The exploitation of the physics of time dependent fluorescence has enabled the emergence of the field of far-field optical nanoscopy [1, 2]. This time dependence can be achieved by on/off switching of fluorophores, which is either intrinsically stochastic (blinking) or deliberately engineereed (photoswitching, saturation or depletion). Within the spectrum of optical nanoscopy techniques [3–9] localization microscopy holds the promise of ease-of-use because it uses a conventional widefield fluorescence microscopy set-up. One of the key factors in the success of localization microscopy is the Point Spread Function (PSF) model used for fitting the emitter positions in the sparse images, as the achievable localization accuracy is affected by the correctness of the PSF model. So far, mainly Gaussian model PSFs have been used, because of their conceptual simplicity and computational efficiency, despite the lack of physical foundation.
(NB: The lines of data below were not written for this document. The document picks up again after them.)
Relaxed structures: FeNbO4

One point defect at a time was put into FeNbO4: Fe vacancy; Nb interstitial; H interstitial. The perfect cell has 24 atoms. Its lattice was held, and the atoms relaxed.

FeNbO4 (P2/c), spin-polarized, relaxed in r2SCAN (VASP):
{"group": "P2/c", "cell": {"a": 4.659, "b": 5.63, "c": 4.98, "beta": 90.65}, "sites": [["Fe", "2f", 0.5, 0.3285, 0.75], ["Nb", "2e", 0, 0.1857, 0.25], ["O", "4g", 0.2258, 0.1133, 0.5775], ["O", "4g", 0.2688, 0.3847, 0.0817]]}

FeNbO4 (P2/c), spin-polarized, relaxed in PBEsol (VASP):
{"group": "P2/c", "cell": {"a": 4.649, "b": 5.619, "c": 4.961, "beta": 90.59}, "sites": [["Fe", "2f", 0.5, 0.3274, 0.75], ["Nb", "2e", 0, 0.1848, 0.25], ["O", "4g", 0.2261, 0.1131, 0.5789], ["O", "4g", 0.2691, 0.3841, 0.0812]]}

A neutral Fe vacancy in FeNbO4 (P2/c), 24-atom cell, spin-polarized, relaxed in r2SCAN (VASP):
23
Lattice="-4.5546 0 -5.0244 4.7634 0 -4.9342 4.659 -5.6302 0.0451" pbc="T T T"
Nb 4.759 -4.608 -8.715
Fe 2.512 -1.844 -8.691
O 3.521 -3.486 -7.789
O -0.678 -0.509 -7.805
O 6.002 -4.886 -6.976
O 1.432 -2.238 -7.041
Nb 0.13 -1.09 -6.224
Fe 2.496 -3.664 -6.091
O 3.545 -2.238 -5.461
O 3.577 -4.886 -5.382
O -1.171 -2.238 -5.408
O 8.328 -4.964 -5.282
O 1.348 -3.594 -4.723
O 6.058 -3.486 -4.569
O -3.518 -0.66 -4.607
O 0.939 -0.509 -4.643
Nb 4.82 -4.608 -3.643
O -0.984 -0.66 -2.907
O 3.468 -3.594 -2.7
O 5.805 -4.964 -2.052
O 1.271 -2.238 -1.962
Fe 2.32 -3.664 -1.333
Nb 0.026 -1.089 -1.245

A neutral Fe vacancy in FeNbO4 (P2/c), 24-atom cell, spin-polarized, relaxed in PBEsol (VASP):
23
Lattice="-4.5474 0 -5.0076 4.7511 0 -4.9133 4.6493 -5.6193 0.0471" pbc="T T T"
Fe 2.503 -1.829 -8.657
Nb 4.772 -4.59 -8.639
O 3.503 -3.482 -7.761
O -0.695 -0.515 -7.813
O 1.415 -2.221 -7.01
O 5.964 -4.877 -6.94
Nb 0.127 -1.017 -6.201
Fe 2.442 -3.654 -6.123
O 3.524 -2.298 -5.508
O 3.589 -4.877 -5.367
O -1.16 -2.221 -5.391
O 8.277 -4.915 -5.291
O 1.348 -3.617 -4.727
O -3.537 -0.658 -4.595
O 0.95 -0.515 -4.588
O 6.05 -3.482 -4.546
Nb 4.781 -4.59 -3.668
O -0.96 -0.658 -2.893
O 3.454 -3.617 -2.667
O 5.824 -4.915 -2.008
O 1.278 -2.298 -1.886
Fe 2.36 -3.654 -1.271
Nb 0.025 -1.089 -1.24

A neutral H interstitial in FeNbO4 (P2/c), 24-atom cell, spin-polarized, relaxed in r2SCAN (VASP):
25
Lattice="-4.5546 0 -5.0244 4.7634 0 -4.9342 4.659 -5.6302 0.0451" pbc="T T T"
Nb 4.787 -4.61 -8.674
Fe 2.459 -1.875 -8.667
O -0.958 -0.673 -7.864
O 3.53 -3.494 -7.838
O 5.79 -5.005 -7.034
O 1.367 -2.152 -7.02
Nb 0.019 -1.048 -6.298
Fe 2.441 -3.794 -6.195
O -1.151 -2.162 -5.356
O 3.485 -2.215 -5.37
O 3.714 -5.033 -5.303
O 8.236 -5.06 -5.243
H 2.134 -0.138 -4.925
O 1.293 -3.498 -4.558
O -3.569 -0.654 -4.607
O 1.292 -0.595 -4.63
O 5.967 -3.486 -4.459
Nb 4.695 -4.592 -3.64
Fe 2.368 -2.063 -3.644
O -0.992 -0.659 -2.916
O 3.501 -3.46 -2.793
O 5.714 -5.005 -2.013
O 1.225 -2.163 -2.025
Fe 2.257 -3.708 -1.249
Nb -0.042 -1.057 -1.219

A neutral H interstitial in FeNbO4 (P2/c), 24-atom cell, spin-polarized, relaxed in PBEsol (VASP):
25
Lattice="-4.5474 0 -5.0076 4.7511 0 -4.9133 4.6493 -5.6193 0.0471" pbc="T T T"
Fe 2.434 -1.909 -8.71
Nb 4.782 -4.612 -8.621
O -0.971 -0.692 -7.855
O 3.508 -3.49 -7.813
O 5.758 -4.992 -7.005
O 1.354 -2.173 -7.023
Nb 0.077 -1.014 -6.295
Fe 2.424 -3.783 -6.175
O 3.694 -4.992 -5.284
O 8.151 -4.999 -5.263
O 3.463 -2.182 -5.315
O -1.088 -2.105 -5.323
H 2.154 -0.088 -4.888
O -3.601 -0.642 -4.61
O 1.3 -0.587 -4.588
O 1.284 -3.48 -4.523
O 5.977 -3.544 -4.527
Nb 4.667 -4.611 -3.629
Fe 2.372 -2.076 -3.595
O -0.96 -0.671 -2.939
O 3.412 -3.549 -2.716
O 5.696 -5.004 -1.997
O 1.249 -2.218 -1.939
Fe 2.309 -3.612 -1.169
Nb -0.067 -1.043 -1.239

High objective numerical aperture values require full vectorial modelling of the PSF. In addition, the orientation of the radiating dipoles plays a significant role in the observable spot shape. In many cases the emitter can either rotate or change its conformation freely during the lifetime of the excited state of the emitter, so for many excitation-emission cycles an average over randomly distributed emission dipole orientations will be observed. In other cases we must consider ensembles of fixed but randomly oriented dipoles, like fluorescent beads, and we need to average over the different dipole orientations as well, but now weighted with the excitation efficiency as a function of dipole orientation. In yet a third class of cases, the single emitter cannot rotate freely, such as in solid-state or cryofreezed samples or for emitters immobilized at a surface or in a matrix, and the fixed dipole orientation needs to be taken into account in the analysis, as it affects the observed spot shape [10, 11].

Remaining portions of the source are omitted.